### What the task asks
Check the three statements here against the forum thread about stopping a SAX parser, given below. For each one, answer yes if it agrees with the thread or no if it does not, and quote the thread's deciding words exactly.
1. The person asking would like to use DOM for the big XML documents.
2. What is inside the wanted element may include tags.
3. The reply says to raise the custom exception in the handler once parsing is finished.

### Text
· · · · · · ·
Reputation: 1444
I have pretty big XML documents, so I don't want to use DOM, but while parsing a document with SAX parser I want to stop at some point (let's say when I reached element with a certain name) and get everything inside that element as a string. "Everything" inside is not necessary a text node, it may contain tags, but I don't want them to me parsed, I just want to get them as text.
I'm writing in Python. Is it possible to solve? Thanks!
Upvotes: 3
Views: 2342
Reputation: 1552
It does not seem to be offered by the xml.sax
API, but you can utilize another way of interrupting control flow: exceptions.
Just define a custom exception for that purpose:
class FinishedParsing(Exception):
pass
Raise this exception in your handler when you have finished parsing and simply ignore it.
try:
parser.parse(xml)
· · · · · · ·
### Input data
At the HSE06+BSE level, BaGeAs2O8 (space group C2/m) (-0.8% biaxial strain in the (001) plane) shows a binding energy of the lowest direct exciton of 0.749 eV, an energy of the lowest bright exciton of 4.341 eV, a reflectance at 589 nm of 9.311 % and a refractive index at 589 nm of 1.878. At the BEEF-vdW level, In9GaPb2 (space group P4/mmm) (+1.5% biaxial strain in the (010) plane, other dimensions held) shows a density of states within about 0.4 eV of the Fermi level of 0.509 states/eV per atom, an energy relative to the unstrained cell of 3.017 meV/atom and a mean in-plane stress, positive in tension of 1.036 GPa. At the PET-OMat-S (machine-learned potential) level, Fe7Mn (space group Pmmm) shows a bulk modulus of 147 GPa. At the PBEsol level, Cd4MnSe4Te (space group I-4) shows a lowest optical phonon at the zone centre (negative if imaginary) of 42.15 cm⁻¹. According to HSE06+BSE, MgTa2O6 (space group P42/mnm) (-4.5% biaxial strain in the (001) plane) has a binding energy of the lowest direct exciton of 0.475 eV and a refractive index at 589 nm with excitons of 2.325. In experiments on unstrained MgTa2O6 (P42/mnm), the refractive index is 2.07 (in the basal plane, direct focusing in a polarizing microscope). At the PET-OMat-S (machine-learned potential) level, NiPd3Au2Sn8 (space group Pm) shows an energy of formation of -0.3 eV per atom. According to HSE12s, ordered GaP0.375Sb0.625 (space group P3m1) has a computed band gap of 0.0 eV. At the MACE-MPA-0 (machine-learned potential) level, Co6InO8 (space group Fm-3m) shows a volume of 14 Å³ per atom. According to r2SCAN+rVV10, Ni3AgCu2Sn2 (space group R3m) has a density of states within about 0.2 eV of the Fermi level of 0.454 states/eV per atom. At the HSE06 level, ordered Ba0.5Ca0.5Te (space group P4/mmm) shows a computed smallest direct gap of 2.322 eV. According to r²SCAN, TaRu2In (space group Fm-3m) (+2.25% shear strain between [110] and [001]) (remark: doubtful: the average over energy may be far from the value at the Fermi level itself, and can even change the other way) has a density of states within about 0.2 eV of the Fermi level of 0.119 states/eV per atom. According to r2SCAN+D3(BJ), Hf2VSe4Te2 (space group C2/m) (at 6 GPa) has a longest distance from Se to its first shell of neighbours of 2.567 Å and a change in volume of -11.96 %. According to r²SCAN, Ni3AlZn2Ga (space group C2/m) (-1.6% biaxial strain in the (010) plane) has a lattice constant a of 5.560 Å, a lattice constant b of 8.086 Å, a lattice constant c of 4.834 Å, a density of 7.516 g/cm³, a mean distance to the nearest neighbour of 2.418 Å and a shortest distance from Zn to its first shell of neighbours of 2.417 Å. According to PBEsol, TaW2AlC2 (space group P63/mmc) has a density of states within about 0.4 eV of the Fermi level of 0.497 states/eV per atom. At the HSE06 level, TaNb6WC4 (space group P3m1) shows a density of states within about 0.4 eV of the Fermi level of 0.282 states/eV per atom. At the r2SCAN+rVV10 level, Sc5Ge3 (space group P63/mcm) (+0.8% uniaxial strain along [1-100]) shows a density of states within about 0.4 eV of the Fermi level of 0.576 states/eV per atom, an energy relative to the unstrained cell of 0.764 meV/atom and a uniaxial stress, positive in tension of 1.550 GPa.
· · · · · · ·
### Exercise result
1. No: "I don't want to use DOM"
2. Yes: "it may contain tags"
3. Yes: "Raise this exception in your handler when you have finished parsing"